Federal Reserve Bank of Cleveland President Loretta Mester

Fed's Mester is speaking with the Washington Post.

She says:

  • she does not believe we are in a recession
  • US labor market is very healthy right now
  • We have not seen inflation cool at all
  • Growth will be below trend this year
  • The Fed is committed to bring inflation under control
  • currently you have to take Fed's models with some caution
  • Real important to augment models with other information
  • we are starting to see slow down in investment, consumer spending and housing
  • usually that starts happening alongside a weakening labor market, but that's still very strong
  • we have more work to do as we not seen a turn inflation.
  • Wants to see inflation to move down on a sustainable basis
  • we need to make sure inflation expectations don't become entrenched
  • price stability is the bedrock of a strong economy
  • we might see inflation remain high and the services economy
  • haven't seen anything that suggests inflation even leveling off yet
  • I think will see some increase in unemployment as we go through the cycle but we need that to happen to make sure we get back to price stability
  • we have a narrow path to not sparking a large rising layoffs
  • inflation is not going to come down quickly
  • my forecast is for below trend growth this year and probably into next year

Earlier today San Francisco Fed Pres. Daly poured water on the idea that inflation coming down saying inflation is no where near being beat. Meanwhile, the market is pricing in a decline in rates next year (see Fed protection chart below). Fed officials seem to be pushing back against this idea.

Fed's Powell after the meeting said that the Fed was more data dependent going forward.
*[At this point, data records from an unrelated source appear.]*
Task: estimate the ML-r²SCAN + SOC result for rhombohedral As₂Ca₃O₈ (R3m, rhombohedral).
Answer: spin-orbit-induced spin splitting in the conduction band 0 meV

Task: estimate the ML-r²SCAN + SOC result for triclinic B₂O₁₃SiTa₂Zn₃ (P1̄, triclinic).
Answer: spin-orbit-induced spin splitting in the conduction band 0 meV

Task: estimate the ML-r²SCAN + SOC result for cubic Te₄VZn₃ (P4̄3m, cubic).
Answer: spin-orbit-induced spin splitting in the conduction band 0 meV

Task: estimate the ML-r²SCAN + SOC result for monoclinic C₄K₆N₁₁O₂Tl (C2/c, monoclinic).
Answer: spin-orbit-induced spin splitting in the conduction band 0 meV

Task: estimate the ML-r²SCAN + SOC result for monoclinic In₅NaS₈ (C2, monoclinic).
Answer: spin-orbit-induced spin splitting in the conduction band 0 meV

Task: estimate the ML-r²SCAN + SOC result for monoclinic AgS₂SeSrTb (P2₁/c, monoclinic).
Answer: spin-orbit-induced spin splitting in the conduction band 0 meV

Task: estimate the ML-r²SCAN + SOC result for Mn7ZnCl16 (Cc).
Answer: spin-orbit-induced spin splitting in the conduction band 0 meV

Task: estimate the ML-r²SCAN + SOC result for monoclinic Ag₂BaF₆Pd (C2/m, monoclinic).
Answer: spin-orbit-induced spin splitting in the conduction band 0 meV

Task: estimate the ML-r²SCAN + SOC result for triclinic As₁₈H₂₀N₆O₆ (P1̄, triclinic).
Answer: spin-orbit-induced spin splitting in the conduction band 0 meV

Q: What does ML-r²SCAN + SOC give for rhombohedral BrCsIn₂Te₃ (R3̄m, rhombohedral)?
A: The spin-orbit-induced spin splitting in the conduction band is 0 meV.

Q: What does ML-r²SCAN + SOC give for cubic BiLuO₆Sr₂ (Fm3̄m, cubic)?
A: The spin-orbit-induced spin splitting in the conduction band is 0 meV.

Q: What does ML-r²SCAN + SOC give for cubic NbO₄Sb (P4̄3m, cubic)?
A: The spin-orbit-induced spin splitting in the conduction band is 5 meV.

Task: estimate the ML-r²SCAN + SOC result for monoclinic Cl₂H₄I₄P₄ (P2₁/c, monoclinic).
Answer: spin-orbit-induced spin splitting in the conduction band 0 meV

Task: estimate the ML-r²SCAN + SOC result for monoclinic As₂Ba₂Ca (P2₁/c, monoclinic).
Answer: spin-orbit-induced spin splitting in the conduction band 0 meV

Q: What does ML-r²SCAN + SOC give for orthorhombic ClF₂K₅O (Immm, orthorhombic)?
A: The spin-orbit-induced spin splitting in the conduction band is 0 meV.

Task: estimate the ML-r²SCAN + SOC result for Sn2BrF3 (P213).
Answer: spin-orbit-induced spin splitting in the conduction band 23 meV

## CaRh$_2$Zn$_3$ (P6/mmm)
ML-r2SCAN results
imaginary part of the dielectric constant due to interband transitions at 0.75 eV: 46.0

## UNi$_2$In (Fm$\bar{3}$m)
ML-r2SCAN results
imaginary part of the dielectric constant due to interband transitions at 0.75 eV: 53

## Ca4Sc9In6Ga2Ir3 (Cmmm)
ML-r2SCAN results
imaginary part of the dielectric constant due to interband transitions at 0.75 eV: 37.7

## Y$_2$InBi$_2$ (Imm2)
ML-r²SCAN+rVV10 results
imaginary part of the dielectric constant due to interband transitions at 0.75 eV: 20.8

## Hf6Mn12CrIn9Rh12 (Pmmn)
ML-r2SCAN results
imaginary part of the dielectric constant due to interband transitions at 0.75 eV: 38.3

## SrFe$_9$Ni$_3$Pt$_5$ (P2$_1$2$_1$2$_1$)
ML-r2SCAN results
imaginary part of the dielectric constant due to interband transitions at 0.75 eV: 47.6

## Sc2Al3Rh2O11 (P63/mcm)
ML-r2SCAN results
imaginary part of the dielectric constant due to interband transitions at 0.75 eV: 1.36

## Ce$_3$Rh (Pm$\bar{3}$m)
ML-r2SCAN results
imaginary part of the dielectric constant due to interband transitions at 0.75 eV: 72

## Cu4ZnAu3 (I4/mmm)
ML-r2SCAN results
imaginary part of the dielectric constant due to interband transitions at 0.75 eV: 32.5

## ZnCrPdRh$_3$ (C2/m)
ML-r2SCAN results
imaginary part of the dielectric constant due to interband transitions at 0.75 eV: 92

## Pd$_8$In$_2$Zn (C2/m)
ML-r2SCAN results
imaginary part of the dielectric constant due to interband transitions at 0.75 eV: 39.1

## Au2As (P4/nmm)
ML-r2SCAN results
imaginary part of the dielectric constant due to interband transitions at 0.75 eV: 35.5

ML estimates for real and hypothetical materials (not first-principles results)

Crystal  Symmetry  Method  Hole effective mass mh* [mₑ]
CoPF₆  R-3  ML-r2SCAN+U  26.5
formula; symmetry; method; unscreened Drude plasma frequency ħω_p [eV]
FePd3Pt5Ti3; P2/m, no. 10; ML-r²SCAN; 3.32
Ti6Be2C7; R-3m; ML-r²SCAN; 3.50
AuCaEuPt; Amm2, no. 38; ML-r²SCAN; 3.40
InPdRuZn; C2/m, no. 12; ML-r²SCAN; 4.45
BiMnPd14; P4/mmm, no. 123; ML-r²SCAN; 3.79
Ba2N4ReSr; P21/m, no. 11; ML-r²SCAN; 1.25
InIr2Ni; I4/mmm, no. 139; ML-r²SCAN; 4.75
Hf2Au2Ti15; R-3m; ML-r²SCAN; 1.80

amorphous Co71Y29 oxynitride with 60% N / ML-r2SCAN+rVV10 (remark: a learned potential made the glass) / formation energy: -1.15 eV/atom
BaMn3TiN4 (Cmm2) / ML-DFT (r2SCAN) / direction-averaged phonon thermal conductivity of the isotopically pure crystal at 300 K from the Boltzmann transport equation with r2SCAN: 6.6 W/mK
ML PbI2 in contact with Cu(110) / ML-r2SCAN+rVV10 with HSE06 band edges (remark: this method failed a lab check) / barrier height ΦBn: -0.22 eV
MnHfN2 (I41/amd) / ML-DFT (r2SCAN) / modulus of rigidity: 126 GPa
glassy SnZnWOx (Sn:Zn:W = 68:25:7) / ML-r2SCAN+rVV10 (remark: a learned potential made the glass) / formation energy: -1.76 eV/atom
CaTi2O5(011) slab (Pnma) / ML-DFT (r2SCAN) / surface energy σ: 0.92 J m-2
Rh(111)/Ca3Ti2O7(100) Schottky contact / ML-r2SCAN+rVV10 with HSE06 band edges (remark: this method failed a lab check) / barrier height ΦBn: 0.93 eV
Mg0.1875Zn0.8125O/Mg0.25Zn0.75O heterostructure on a (10−10) GaN substrate / ML-HSE06 with spin–orbit coupling (remark: this method failed a lab check) / Ev(Mg0.1875Zn0.8125O) - Ev(Mg0.25Zn0.75O): 0.07 eV
Na4Pu3VS8 (Pm) / ML-DFT (r2SCAN) / incompressibility: 47.3 GPa
TlTaSe4 (Pc) / ML-DFT (r2SCAN) / electronic part of the relative permittivity at the r²SCAN level: 9.8
glassy germanium tungsten gallium oxide (W/(Ge+W+Ga) = 0.13, Ga/(Ge+W+Ga) = 0.05) / ML-r2SCAN with HSE06's shift (remark: a learned potential made the glass; this method failed a lab check) / estimated Tauc band gap: 4.69 eV
MgS0.0625Se0.9375/In0.5Al0.5As on GaAs(001) / ML-HSE06 with spin–orbit coupling (remark: this method failed a lab check) / Ev(MgS0.0625Se0.9375) - Ev(In0.5Al0.5As): -1.71 eV
Ca3In2As4 (C2/c), vacant indium site (Va_{In}), at the allowed chemical potentials that minimize its formation energy / ML-r2SCAN with HSE06 band edges (remark: further charges may be stable) / formation energy (EF = Eg/2): 1.12 eV
Ta(110) on MoN(0001) (δ-MoN structure) / ML-r2SCAN+rVV10 (remark: this method failed a lab check) / ideal work of separation (W_sep): 5.54 J m-2
I41/amd Mo2N(101) on P63/m Si3N4(10-10), fit 2 / ML-r2SCAN+rVV10 with HSE06 band edges (remark: this method failed a lab check) / barrier height ΦBn: 3.50 eV
Y8Sc7AlNi7Ge (P-3m1) / ML-DFT (r2SCAN) / modulus of rigidity: 29.3 GPa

Output of a DFT surrogate for known or invented materials (not first-principles results).

[ML-r2SCAN+rVV10] Rb4HBr2Cl (P2/m): effective mass (holes) = 14 m₀
[ML-r2SCAN] S3Si2 (P4_32_12, #96): effective mass (holes) = 4 m₀
[ML-r2SCAN] CaMgO16S4Sr2 (P-1, #2): effective mass (holes) = 12 m₀
[ML-r2SCAN+rVV10] C13H13N3Pt5 (P-1, #2): effective mass (holes) = 2.1 m₀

Within ML-r2SCAN meta-GGA, Al4Cu3NiY2 (P-4m2) is found to have a second-order elastic constant C66 of 44 GPa.

Sn2AuGeSi (C2) was studied in ML-r2SCAN meta-GGA, where its second-order elastic constant C66 equals 29 GPa.

Within ML-r2SCAN+rVV10, Bi9HgInSr8Ba4 (I4/mmm) is found to have a second-order elastic constant C66 of 21 GPa.

Within ML-r2SCAN+rVV10 and r2SCAN, CuZn8Mg2LaTe2Se10 (P1) is found to have a second-order elastic constant C66 of 25 GPa.

BaSr2Ni9Pd10 (Ibam) was studied in ML-r2SCAN meta-GGA, where its second-order elastic constant C66 equals 48 GPa.

Within ML-r2SCAN+U, ZnCoO3 (P-1) is found to have a second-order elastic constant C66 of 85 GPa.

Within ML-r2SCAN meta-GGA, SrMnVP2 (I-4m2) is found to have a second-order elastic constant C66 of 48 GPa.

Within ML-r2SCAN+rVV10, Ag2CdSnTe2Se2 (Fmm2) is found to have a second-order elastic constant C66 of 5 GPa.

ZnSi2Al2O8 (P-1) was studied in ML-r2SCAN meta-GGA, where its second-order elastic constant C66 equals 46 GPa.

Ca2KH3P2O8F2 (C2/m) was studied in ML-r2SCAN meta-GGA, where its second-order elastic constant C66 equals 29 GPa.

CuAg18Bi3Au2 (Imma) was studied in ML-r2SCAN meta-GGA, where its second-order elastic constant C66 equals 26 GPa.

La6AgGa (I4/mmm) was studied in ML-r2SCAN meta-GGA, where its second-order elastic constant C66 equals 20 GPa.

Mg7Hf (I4/mmm) was studied in ML-r2SCAN meta-GGA, where its second-order elastic constant C66 equals 40 GPa.

Within ML-r2SCAN+rVV10 and r2SCAN, SnCdZn2Se3S (Cm) is found to have a second-order elastic constant C66 of 11 GPa.

Na2FeN4H8 (Amm2) was studied in ML-r2SCAN meta-GGA, where its second-order elastic constant C66 equals 11 GPa.

Within ML-r2SCAN meta-GGA, ordered ScTe0.8Se0.2 (C2/m) is found to have a second-order elastic constant C66 of 39 GPa.

CaAs2N4 (Cc) was studied in ML-r2SCAN meta-GGA, where its second-order elastic constant C66 equals 36 GPa.

Cd2Sr2As3 (C2/m) was studied in ML-r2SCAN+rVV10, where its second-order elastic constant C66 equals 31 GPa.

Within ML-r2SCAN meta-GGA, AlHfCu (P4/nmm) is found to have a second-order elastic constant C66 of 84 GPa.

SrSc2YIr (I4mm) was studied in ML-r2SCAN meta-GGA, where its second-order elastic constant C66 equals 24 GPa.

Within ML-r2SCAN meta-GGA, Zn8Zr3Ba4S6 (Fmm2) is found to have a second-order elastic constant C66 of 32 GPa.

Within ML-r2SCAN meta-GGA, Sb4SiO8 (C2/m) is found to have a second-order elastic constant C66 of 23 GPa.

Cs2Te5S8O2 (P212121) was studied in ML-r2SCAN+rVV10, where its second-order elastic constant C66 equals 7 GPa.

Within ML-r2SCAN meta-GGA, NbSF3 (P212121) is found to have a second-order elastic constant C66 of 17 GPa.

Within ML-r2SCAN meta-GGA, CoY3C (Cmmm) is found to have a second-order elastic constant C66 of 31 GPa.

Ni5GeTe2 (I4/mmm) was studied in ML-r2SCAN+rVV10, where its second-order elastic constant C66 equals 56 GPa.

Within ML-r2SCAN meta-GGA, In2BeAg2S5 (Cm) is found to have a second-order elastic constant C66 of 16 GPa.

Ca6Ag2Zn (Fmmm) was studied in ML-r2SCAN meta-GGA, where its second-order elastic constant C66 equals 18 GPa.

Within ML-r2SCAN meta-GGA, Ba3Al2P4O16 (C2/c) is found to have a second-order elastic constant C66 of 37 GPa.

Ir2Cu2Y (Immm) was studied in ML-r2SCAN meta-GGA, where its second-order elastic constant C66 equals 72 GPa.

Bi2Sn2K (Cmmm) was studied in ML-r2SCAN+rVV10, where its second-order elastic constant C66 equals 10 GPa.

AuAl2Ba (Cmcm) was studied in ML-r2SCAN meta-GGA, where its second-order elastic constant C66 equals 24 GPa.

With oil down, gas prices down, commodities down, and firms like Walmart and Target warning about higher than expected inventories, the market took the chair's word as gospel. Lower inflation readings may not have to get the CPI rate down to 2% - mathematically YoY inflation is a 12 month accumulation of one month changes so that is not going to happen. However, a string of small gains and potentially declines in MoM CPI data could see chunks of the CPI start to come off without getting to 2% for a while.